Searched google and used some techniques but they can't assign the exact content. The content is distorted.

Upvotes: 237

Views: 428250

Answers (20)

Johann Gerell
Johann Gerell

Reputation: 25581

NOTE! See Note (2023-10-05) at the bottom!

Assuming that the input string in your example (おはよう) is a UTF-8 encoded (which it isn't, by the looks of it, but let's assume it is for the sake of this explanation :-)) representation of a Unicode string of your interest, then your problem can be fully solved with the standard library (C++11 and newer) alone.

The TL;DR version:

#include <locale>
#include <codecvt>
#include <string>

std::wstring_convert<std::codecvt_utf8_utf16<wchar_t>> converter;
std::string narrow = converter.to_bytes(wide_utf16_source_string);
std::wstring wide = converter.from_bytes(narrow_utf8_source_string);

Longer online compilable and runnable example:

(They all show the same example. There are just many for redundancy...)

Note (old):

As pointed out in the comments and explained in https://stackoverflow.com/a/17106065/6345 there are cases when using the standard library to convert between UTF-8 and UTF-16 might give unexpected differences in the results on different platforms. For a better conversion, consider std::codecvt_utf8 as described on http://en.cppreference.com/w/cpp/locale/codecvt_utf8

Note (new):

Since the codecvt header is deprecated in C++17, some worry about the solution presented in this answer were raised. However, the C++ standards committee added an important statement in http://www.open-std.org/jtc1/sc22/wg21/docs/papers/2017/p0618r0.html saying

this library component should be retired to Annex D, along side , until a suitable replacement is standardized.

So in the foreseeable future, the codecvt solution in this answer is safe and portable.

Note (2023-10-05):

Proposal to remove the deprecated codecvt and wstring_convert in C++26:

Upvotes: 303

Chronial
Chronial

Reputation: 70653

utf-8 implementation

Assuming that your std::string is utf8-encoded, this is a platform-independent implementation of wstring-string conversion functions:

#include <codecvt>
#include <locale>
#include <string>
#include <type_traits>

std::string wstring_to_utf8(std::wstring const& str)
{
  std::wstring_convert<std::conditional<
        sizeof(wchar_t) == 4,
        std::codecvt_utf8<wchar_t>,
        std::codecvt_utf8_utf16<wchar_t>>::type> converter;
  return converter.to_bytes(str);
}

std::wstring utf8_to_wstring(std::string const& str)
{
  std::wstring_convert<std::conditional<
        sizeof(wchar_t) == 4,
        std::codecvt_utf8<wchar_t>,
        std::codecvt_utf8_utf16<wchar_t>>::type> converter;
  return converter.from_bytes(str);
}

The currently most upvoted answer looks similar, but produces incorrect results for non-BMP characters (i.e.
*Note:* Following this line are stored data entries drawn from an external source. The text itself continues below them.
Simulation summary

## diamond cubic Si (space group Fd-3m), O on Si's site, charge -1, 1 unpaired electron, O relaxed off the site, like an interstitial beside a vacancy, no free-carrier scattering
r²SCAN + T-matrix and Boltzmann transport results
remark: this method missed its lab check on dopants that give free carriers; leaves out scattering by the defect's spin or reorientation
threshold defect concentration (lowering the lattice thermal conductivity at 300 K by 10%): 3e+18 cm⁻³
threshold defect concentration (lowering the lattice thermal conductivity at 300 K by 50%): 5.1e+19 cm⁻³

## α-alumina, Be_Al, charge +3, Be relaxed off the site, no free-carrier scattering, averaged over directions
PBEsol (partly with r²SCAN force constants) + T-matrix and Boltzmann transport results
remark: the same calculation in r2SCAN missed its lab check on dopants that give free carriers; the defect's scattering is probably a little low
threshold defect concentration (lowering the lattice thermal conductivity at 300 K by 10%): 2.6e+19 cm⁻³
threshold defect concentration (lowering the lattice thermal conductivity at 300 K by 50%): 3.8e+20 cm⁻³

## zinc-blende GaAs (space group F-43m), interstitial O, charge -2, no free-carrier scattering
r²SCAN + T-matrix and Boltzmann transport results
remark: this method missed its lab check on dopants that give free carriers; the defect's scattering is probably a little low
threshold defect concentration (lowering the lattice thermal conductivity at 300 K by 10%): 8.9e+18 cm⁻³
threshold defect concentration (lowering the lattice thermal conductivity at 300 K by 50%): 1.2e+20 cm⁻³

## indium gallium zinc oxide (ZnInGaO4) (space group R3m), Zr_In, ordered model, charge +1, no free-carrier scattering, averaged over directions
PBEsol (partly with r²SCAN force constants) + T-matrix and Boltzmann transport results
remark: the same calculation in r2SCAN missed its lab check on dopants that give free carriers; the defect's scattering is probably a little low; the change in the bonds probably reaches beyond the atoms calculated; the real, disordered material conducts heat much less well
threshold defect concentration (lowering the lattice thermal conductivity at 300 K by 10%): 2.6e+20 cm⁻³

## zinc-blende indium phosphide, Ta_In, charge +2, no free-carrier scattering
HSE06 (partly with r²SCAN force constants) + T-matrix and Boltzmann transport results
remark: the same calculation in r2SCAN missed its lab check on dopants that give free carriers; the defect's scattering is probably a little low; from a small supercell, whose images affect the defect strongly
threshold defect concentration (lowering the lattice thermal conductivity at 300 K by 10%): 2.9e+18 cm⁻³
threshold defect concentration (lowering the lattice thermal conductivity at 300 K by 50%): 3.8e+19 cm⁻³

## 4H-silicon carbide, La_Si, 4H polytype, quasi-cubic (k) Si site, charge -1, no free-carrier scattering, averaged over directions
PBEsol (partly with r²SCAN force constants) + T-matrix and Boltzmann transport results
remark: the same calculation in r2SCAN missed its lab check on dopants that give free carriers; the defect's scattering is probably a little low; from a small supercell, whose images affect the defect strongly
threshold defect concentration (lowering the lattice thermal conductivity at 300 K by 10%): 1.5e+18 cm⁻³
threshold defect concentration (lowering the lattice thermal conductivity at 300 K by 50%): 2.7e+19 cm⁻³

## zinc-blende aluminum arsenide, Hf_Al, charge +1, no free-carrier scattering
PBEsol (partly with r²SCAN force constants) + T-matrix and Boltzmann transport results
remark: the same calculation in r2SCAN missed its lab check on dopants that give free carriers; the defect's scattering is probably a little low
threshold defect concentration (lowering the lattice thermal conductivity at 300 K by 10%): 1.3e+18 cm⁻³
threshold defect concentration (lowering the lattice thermal conductivity at 300 K by 50%): 3.2e+19 cm⁻³

## diamond (carbon), Fe_i, charge -2, no free-carrier scattering
PBEsol (partly with r²SCAN force constants) + T-matrix and Boltzmann transport results
remark: the same calculation in r2SCAN missed its lab check on dopants that give free carriers; from a small supercell, whose images affect the defect strongly
threshold defect concentration (lowering the lattice thermal conductivity at 300 K by 10%): 8.5e+17 cm⁻³
threshold defect concentration (lowering the lattice thermal conductivity at 300 K by 50%): 1.1e+19 cm⁻³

Emojis 🚒) on non-Windows platforms. wchar_t is UTF-16 on windows, but UTF-32 everywhere else. The std::conditional takes care of that distinction.

MSVC Deprecation Warning

On msvc this might generate some deprecation warnings. You can disable these by wrapping the functions in

#pragma warning(push)
#pragma warning(disable : 4996)
<the two functions>
#pragma warning(pop)

Johann Gerell's answer explains why it's ok to disable that warning.

Getting utf-8 on msvc

Note that when you write a normal string in your source (like std::string s = "おはよう";), it won't be utf-8 encoded per default on msvc. I would strongly recommend setting your msvc character set to utf-8 to address this: https://learn.microsoft.com/en-us/cpp/build/reference/utf-8-set-source-and-executable-character-sets-to-utf-8?view=msvc-170

Upvotes: 1

Potatoswatter
Potatoswatter

Reputation: 137770

Your question is underspecified. Strictly, that example is a syntax error. However, std::mbstowcs is probably what you're looking for.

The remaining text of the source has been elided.